• **TRY IT**
Write the full listing out again, keeping every line exactly as it is.

————

With MACE-MPA-0 (machine-learned potential), we obtain for SrAu2Al2 in I4/mmm a volume of 21.9 Å³ per atom.

Calculations on RbICl in No. 2 with MACE-MPA-0 (machine-learned potential) yield a volume of 44.2 Å³ per atom.

With r²SCAN+D3(BJ), we obtain for PtSSe in No. 12 a volume of 21.2 Å³ per atom.

Experimentally, TiS2 (C2/m) has a volume of 39.12 Å³/atom (diffraction). Calculations on cubic TiS2 in Fd-3m with DFT (LDA) yield a volume of 17.8 Å³ per atom.

With DFT-PBEsol, we obtain for BeZn2STeSe in C2 a volume of 21.1 Å³ per atom.

With SevenNet-0 (machine-learned potential), we obtain for V2MoMn in No. 123 a volume of 13.2 Å³ per atom.

Calculations on CaSn2 in No. 63 with DFT-HSE06 yield a volume of 27.6 Å³ per atom.

With rev-vdW-DF2, we obtain for TaWSe3Te in P3m1 a volume of 23.0 Å³ per atom.

With DFT-r2SCAN, we obtain for InGa3AlAs2Sb3 in Cm a volume of 27.4 Å³ per atom.

Calculations on ordered BeSe0.5Te0.5 in No. 122 ((100) in-plane biaxial strain of +2.25%) with DFT-PBEsol yield a volume of 19.8 Å³ per atom.

Calculations on CaYZn in No. 8 with DFT-r2SCAN yield a volume of 28.2 Å³ per atom.

With DFT-PBEsol, we obtain for Ag2InScSe3S in P1 a volume of 26.0 Å³ per atom.

With HSE03, we obtain for TaTiHf4Si4 in No. 83 a volume of 17.2 Å³ per atom.

With optB86b-vdW, we obtain for Li2GaBS4 in No. 82 a volume of 17.4 Å³ per atom.

With optPBE-vdW, we obtain for TaHfV2N4 in Pmm2 a volume of 10.2 Å³ per atom.

With HSE06+D3(BJ), we obtain for HfSSe in No. 156 (external pressure of 4 GPa) a volume of 20.6 Å³ per atom.

With DFT (LDA), we obtain for ordered Mg0.75Zn0.25O in No. 215 a volume of 11.4 Å³ per atom.

Calculations on Mo7Al in No. 65 with DFT-PBEsol yield a volume of 15.2 Å³ per atom.

Calculations on TlInZnSiTe4 in No. 23 (under uniaxial strain of +1.5% in the [100] direction) with DFT-r2SCAN yield a volume of 31.2 Å³ per atom.

Calculations on SiH3Br in No. 36 (external pressure of 3 GPa) with MACE-MPA-0+D3(BJ) (machine-learned potential) yield a volume of 14.3 Å³ per atom.

As measured, Zr3Hg (Pm-3n) has a volume of 21.48 Å³/atom (diffraction). Calculations on Cr3Si-type Zr3Hg with DFT (LDA) yield a volume of 20.4 Å³ per atom.

With optB88-vdW, we obtain for Cs2NaTaSe4 in No. 121 a volume of 35.4 Å³ per atom.

Experiment gives CrSb2 (Pnnm) a volume of 22.59 Å³/atom (diffraction). Calculations on CrSb2 in No. 140 with MACE-MPA-0 (machine-learned potential) yield a volume of 21.0 Å³ per atom.

Calculations on RbAuS2 in No. 127 with BEEF-vdW yield a volume of 28.5 Å³ per atom.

————

• **WRITTEN REPLY**
With MACE-MPA-0 (machine-learned potential), we obtain for SrAu2Al2 in I4/mmm a volume of 21.9 Å³ per atom.

Calculations on RbICl in No. 2 with MACE-MPA-0 (machine-learned potential) yield a volume of 44.2 Å³ per atom.

With r²SCAN+D3(BJ), we obtain for PtSSe in No. 12 a volume of 21.2 Å³ per atom.

Experimentally, TiS2 (C2/m) has a volume of 39.12 Å³/atom (diffraction). Calculations on cubic TiS2 in Fd-3m with DFT (LDA) yield a volume of 17.8 Å³ per atom.

With DFT-PBEsol, we obtain for BeZn2STeSe in C2 a volume of 21.1 Å³ per atom.

With SevenNet-0 (machine-learned potential), we obtain for V2MoMn in No. 123 a volume of 13.2 Å³ per atom.

Calculations on CaSn2 in No. 63 with DFT-HSE06 yield a volume of 27.6 Å³ per atom.

With rev-vdW-DF2, we obtain for TaWSe3Te in P3m1 a volume of 23.0 Å³ per atom.

With DFT-r2SCAN, we obtain for InGa3AlAs2Sb3 in Cm a volume of 27.4 Å³ per atom.

Calculations on ordered BeSe0.5Te0.5 in No. 122 ((100) in-plane biaxial strain of +2.25%) with DFT-PBEsol yield a volume of 19.8 Å³ per atom.

Calculations on CaYZn in No. 8 with DFT-r2SCAN yield a volume of 28.2 Å³ per atom.

With DFT-PBEsol, we obtain for Ag2InScSe3S in P1 a volume of 26.0 Å³ per atom.

With HSE03, we obtain for TaTiHf4Si4 in No. 83 a volume of 17.2 Å³ per atom.

With optB86b-vdW, we obtain for Li2GaBS4 in No. 82 a volume of 17.4 Å³ per atom.

With optPBE-vdW, we obtain for TaHfV2N4 in Pmm2 a volume of 10.2 Å³ per atom.

With HSE06+D3(BJ), we obtain for HfSSe in No. 156 (external pressure of 4 GPa) a volume of 20.6 Å³ per atom.

With DFT (LDA), we obtain for ordered Mg0.75Zn0.25O in No. 215 a volume of 11.4 Å³ per atom.

Calculations on Mo7Al in No. 65 with DFT-PBEsol yield a volume of 15.2 Å³ per atom.

Calculations on TlInZnSiTe4 in No. 23 (under uniaxial strain of +1.5% in the [100] direction) with DFT-r2SCAN yield a volume of 31.2 Å³ per atom.

Calculations on SiH3Br in No. 36 (external pressure of 3 GPa) with MACE-MPA-0+D3(BJ) (machine-learned potential) yield a volume of 14.3 Å³ per atom.

As measured, Zr3Hg (Pm-3n) has a volume of 21.48 Å³/atom (diffraction). Calculations on Cr3Si-type Zr3Hg with DFT (LDA) yield a volume of 20.4 Å³ per atom.

With optB88-vdW, we obtain for Cs2NaTaSe4 in No. 121 a volume of 35.4 Å³ per atom.

Experiment gives CrSb2 (Pnnm) a volume of 22.59 Å³/atom (diffraction). Calculations on CrSb2 in No. 140 with MACE-MPA-0 (machine-learned potential) yield a volume of 21.0 Å³ per atom.

Calculations on RbAuS2 in No. 127 with BEEF-vdW yield a volume of 28.5 Å³ per atom.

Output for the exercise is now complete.